The United States Cannot Be Trusted

Dreamers and transgender troops took the government at its word. Both groups got betrayed.

U.S. President Donald Trump with Attorney General Jeff Sessions
President Donald Trump delivers remarks during an opioid and drug abuse listening session with Attorney General Jeff Sessions on March 29.

Shawn Thew-Pool/Getty Images

Shortly after Attorney General Jeff Sessions announced on Tuesday that the Trump administration will end the Deferred Action for Child Arrivals program, the Department of Homeland Security released an FAQ that confirmed immigration advocates’ worst fears. To receive DACA benefits, applicants had to turn over a huge amount of personal information to the government. Now, the FAQ explained, the government will provide this information to immigration enforcement agents if they ask for it. Undocumented immigrants who applied for DACA placed an enormous amount of faith in the government. On Tuesday, the government revealed it will betray their trust.
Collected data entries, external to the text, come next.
O 4.21 7.747 14.818
H 7.385 8.438 14.862
C 2.775 3.527 15.048
C 1.272 9.549 15.002
C -1.317 10.913 15.049
H 6.745 11.934 15.018
H 6.981 3.571 15.141
H 12.304 4.917 15.071
H 1.472 7.419 15.07
C 8.641 10.159 15.111
H 3.384 0.936 15.156
C 8.876 2.645 15.197
H 4.72 4.396 15.182
C 10.387 5.828 15.21
H 9.092 8.114 15.169
C 0.695 8.194 15.185
C 4.167 0.171 15.259
H 9.957 0.28 15.323
C 5.416 10.301 15.338
C 4.24 3.421 15.381
C 11.354 2.687 15.486
C 8.257 8.77 15.455
H -2.328 6.548 15.637
C 5.872 11.675 15.639
C 0.15 0.126 15.655
H 6.947 1.907 15.66
C 11.76 5.609 15.728
C 7.92 5.762 15.669
C 7.513 2.841 15.765
C 0.723 4.859 15.758
C 2.005 4.33 15.908
C -2.683 9.051 15.883
C 2.506 11.482 15.884
C 10.039 2.686 15.972
C 9.268 5.734 16.041
C 4.413 8.172 16.018
C 1.851 10.249 16.042
C 9.29 10.998 16.009
H 13.389 2.995 16.056
C -1.924 10.216 16.076
H 0.254 8.105 16.189
H 4.613 0.257 16.263
C 5.088 9.364 16.32
H 12.751 1.385 16.424
C 12.503 2.46 16.42
H 0.822 2.006 16.457
H 4.378 3.182 16.45
H 8.072 8.653 16.532
H 6.068 5.221 16.628
C 0.82 0.943 16.728
C 6.889 5.941 16.747
H 6.453 6.948 16.651
H 6.094 11.823 16.704
H 1.873 0.628 16.818
H 7.53 3.164 16.814
H 2.506 4.588 16.843
H 11.771 5.251 16.764
H -0.55 6.294 16.764
H 10.431 7.893 16.891
H 8.704 0.727 17.002
C 0.079 5.43 17.002
H 3.996 6.284 16.95
H 1.813 9.818 17.043
H 9.376 10.666 17.045
H 9.912 2.739 17.055
H 9.473 5.621 17.107
C 3.811 7.352 17.127
H 2.718 7.491 17.123
C -3.294 8.437 17.123
H -1.86 10.626 17.085
C 7.865 0.046 17.168
H 5.236 9.638 17.366
H 12.266 2.754 17.453
H -0.573 4.67 17.463
H 7.043 0.629 17.62
H -2.59 7.719 17.576
H 0.343 0.8 17.708
H 0.834 5.715 17.747
H 7.32 5.846 17.753
H -3.499 9.21 17.876
H 3.275 11.359 17.895
H 4.198 7.642 18.113

A slab (Al56C35H49O14Rh56), relaxed in rev-vdW-DF2 with the first 56 atoms held:
210
Lattice="14.6469 0 0 -4.8823 12.0831 0 0 0 27.5" pbc="T T F"
Al 3.662 0 6
Al 10.985 0 6
Rh 1.221 0.863 6
Rh 8.544 0.863 6
Al 6.103 1.726 6
Al 13.426 1.726 6
Rh 3.662 2.589 6
Rh 10.985 2.589 6
Al 1.221 3.452 6
Al 8.544 3.452 6
Rh -1.221 4.315 6
Rh 6.103 4.315 6
Al 3.662 5.178 6
Al 10.985 5.178 6
Rh 1.221 6.042 6
Rh 8.544 6.042 6
Al -1.221 6.905 6
Al 6.103 6.905 6
Rh 3.662 7.768 6
Rh 10.985 7.768 6
Al 1.221 8.631 6
Al 8.544 8.631 6
Rh -1.221 9.494 6
Rh 6.103 9.494 6
Al -3.662 10.357 6
Al 3.662 10.357 6
Rh 1.221 11.22 6
Rh 8.544 11.22 6
Al 0 0 8.114
Al 7.323 0 8.114
Rh 4.882 0.863 8.114
Rh 12.206 0.863 8.114
Al 2.441 1.726 8.114
Al 9.765 1.726 8.114
Rh 0 2.589 8.114
Rh 7.323 2.589 8.114
Al 4.882 3.452 8.114
Al 12.206 3.452 8.114
Rh 2.441 4.315 8.114
Rh 9.765 4.315 8.114
Al 0 5.178 8.114
Al 7.323 5.178 8.114
Rh -2.441 6.042 8.114
Rh 4.882 6.042 8.114
Al 2.441 6.905 8.114
Al 9.765 6.905 8.114
Rh 0 7.768 8.114
Rh 7.323 7.768 8.114
Al -2.441 8.631 8.114
Al 4.882 8.631 8.114
Rh 2.441 9.494 8.114
Rh 9.765 9.494 8.114
Al 0 10.357 8.114
Al 7.323 10.357 8.114
Rh -2.441 11.22 8.114
Rh 4.882 11.22 8.114
Al 3.653 -0.001 10.198
Rh 8.546 0.843 10.193
Rh 1.213 0.868 10.228
Al 6.103 1.73 10.22
Al 13.436 1.727 10.209
Rh 3.651 2.582 10.233
Rh 10.988 2.584 10.168
Al 1.213 3.45 10.225
Al 8.528 3.455 10.193
Rh -1.224 4.32 10.215
Rh 6.094 4.314 10.205
Al 3.664 5.169 10.195
Al 10.985 5.177 10.192
Rh 1.211 6.039 10.171
Rh 8.531 6.036 10.166
Al -1.219 6.903 10.22
Al 6.111 6.903 10.213
Rh 3.677 7.782 10.179
Rh 11.001 7.77 10.177
Al 1.226 8.638 10.187
Al 8.54 8.633 10.191
Rh -1.214 9.477 10.219
Al -3.653 10.36 10.21
Al 3.685 10.372 10.243
Rh 1.233 11.232 10.19
Rh 8.549 11.23 10.208
Al 6.086 12.069 10.234
Rh 6.094 9.499 10.254
Rh 4.874 0.846 12.202
Rh 12.2 0.876 12.204
Rh -0.012 2.62 12.211
Rh 7.341 2.626 12.183
Rh 9.726 4.318 12.168
Rh 2.41 4.356 12.193
Rh 4.888 6.07 12.165
Rh 12.169 6.101 12.179
Rh 0.085 7.676 12.183
Rh 7.411 7.657 12.194
Rh 2.446 9.504 12.176
Rh 9.791 9.454 12.164
Rh -2.439 11.209 12.176
Al 9.75 1.75 12.321
Al 12.16 3.444 12.342
Al 2.465 6.904 12.274
Al 9.772 6.868 12.3
Al 0.023 10.345 12.307
Rh 4.857 11.26 12.325
Al 4.884 3.448 12.435
Al 7.342 10.387 12.351
Al 7.332 0.044 12.602
Al 2.407 1.751 12.62
Al 4.874 8.608 12.625
Al -4.852 12.067 12.557
Al -2.446 8.624 12.749
Al 0.016 5.19 12.754
Al 7.352 5.171 12.791
O 6.968 9.228 13.808
O -0.559 9.295 13.829
O 12.406 4.298 13.968
O 4.976 3.923 14.221
H 4.678 0.53 14.27
O 7.28 0.175 14.449
O -4.708 11.901 14.393
H 12.762 1.494 14.48
O 2.382 1.92 14.496
H -0.338 2.431 14.453
O 4.479 8.332 14.47
O 5.159 11.194 14.535
H -1.641 11.522 14.546
O 0.114 5.482 14.63
O -2.881 8.163 14.555
O 7.487 5.2 14.675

President Donald Trump has performed this kind of bait-and-switch before. In July, the president announced he would ban transgender individuals from the military just one year after the Pentagon invited trans troops to serve openly. Trans service members who revealed their gender identity may soon be purged based on information they provided. DACA beneficiaries and transgender service members thus find themselves in the same bind: encouraged to provide sensitive information to a government that may now use that information against them. This duplicity is plainly unfair—so radically unfair, in fact, that it may cross a constitutional line.

The Supreme Court has long said that the Constitution’s Due Process Clauses enshrine certain principles of fundamental fairness, including the assumption that individuals can reasonably rely on the government’s promises. In 1959’s Raley v. Ohio, the court deployed this doctrine to reverse the conviction of several people who testified before Ohio’s Un-American Activities Commission. While the commission allowed these witnesses to assert their privilege against self-incrimination, the state later prosecuted them for refusing to answer questions. To sustain these convictions, the court explained, “would be to sanction the most indefensible sort of entrapment by the State—convicting a citizen for exercising a privilege which the State clearly had told him was available to him.” Due process protected the witnesses from punishment.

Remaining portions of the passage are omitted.